Exercise instructions>
According to the passage about the labyrinth, which part of it is left without lights?

Passage to read>
◆ ◆ ◆

Oh this labyrinth! Oh this labyrinth!
The words must be written twice!
I love it. I hate it. I mourn that its going to melt even though we are months away from the threat of higher temperatures.
I worked to make the patterns (you already read that post). I had SO much help from my husband and kids (same post) and now the beautiful pattern sits there. Because I have more to do in the world than simply walk the labyrinth and write about the insights I have gained from it, I often am required to just walk past it. I am leaving to go to work. I walk past it when I come home feeling world-weary. I rush past it to run an errand and home again with my arms full.
It, the labyrinth, simply stays put.... and looks at me. Observing me as I am meant to observe it. I want to yell: Stop looking at me!!
It simply stays. Lit up beautifully (now) with lights all over- except one part of one outer loop. It's perfect the way it is. I love it. A perfect spiritual path just staying there. Waiting. Looking. Mocking, almost.

◆ ◆ ◆

Information shown>
First-principles data

Compound	Space group	Case	Theory	Remark	Result
Pb2SnS2Te	P-3m1	(10-10) surface, 3.7 Å film	PBEsol	doubtful: the cell's symmetry or starting geometry may have kept it from a lower structure	electron affinity 3.81 eV
orthorhombic Cu2Au3Pd3	Immm	(100) face, film thickness 9.8 Å	HSE06	-	calculated band gap 0.00 eV
orthorhombic Al4PtCa	Cmcm	(110) face, film thickness 8.1 Å	HSE06	-	calculated band gap 0.00 eV
cubic MoV	Pm-3m	(110) face, film thickness 10.7 Å	r²SCAN	-	surface energy 2.88 J/m2
monoclinic Zn5CdO6	C2/m	-	HSE06	-	calculated widest gap near the Fermi level 2.180 eV; calculated gap between filled and empty levels 2.180 eV
tetragonal AlW2V3	P4/mmm	Tl-on-Al substitution (Tl(Al)), substitution level 1/4	vdW-DF3-opt2	doubtful: the average over energy may be far from the value at the Fermi level itself, and can even change the other way	density of states within about 0.4 eV of the Fermi level 0.873 states/eV per atom
In5Ag2Sr	-	(010) film, slab thickness of about 12 Å, indexed in the ordered cell, In atoms nearest the surface replaced with Ga	r²SCAN	-	work function 4.13 eV
trigonal Sb2Te3	P-3m1	sheet, 1 ML	HSE06+D3	-	calculated smallest direct gap 1.159 eV
rhombohedral Au3Pt2	R-3m	-	r²SCAN	-	lattice constant a 2.847 Å; lattice constant c 35.28 Å; density 19.73 g/cm³; mean distance to the nearest neighbour 2.847 Å; shortest distance between two atoms 2.847 Å
tetragonal Ga2CuAsS2	I-4m2	Ge-on-Ga substitution (GeGa), substitution level 1/10	PBEsol	doubtful: the moment doesn't fit the electron count, so bands are partly filled on this k-mesh	calculated widest gap near the Fermi level 0.238 eV; calculated gap between filled and empty levels 0.000 eV
rhombohedral ZrAg2Cl6	R-3	(11-20) face, film thickness 9.9 Å	HSE06	-	calculated band gap 3.78 eV
monoclinic AgSb	P21/m	-	r2SCAN-L	-	calculated band gap 0.00 eV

◆ ◆ ◆

Exercise result>
One part of one outer loop.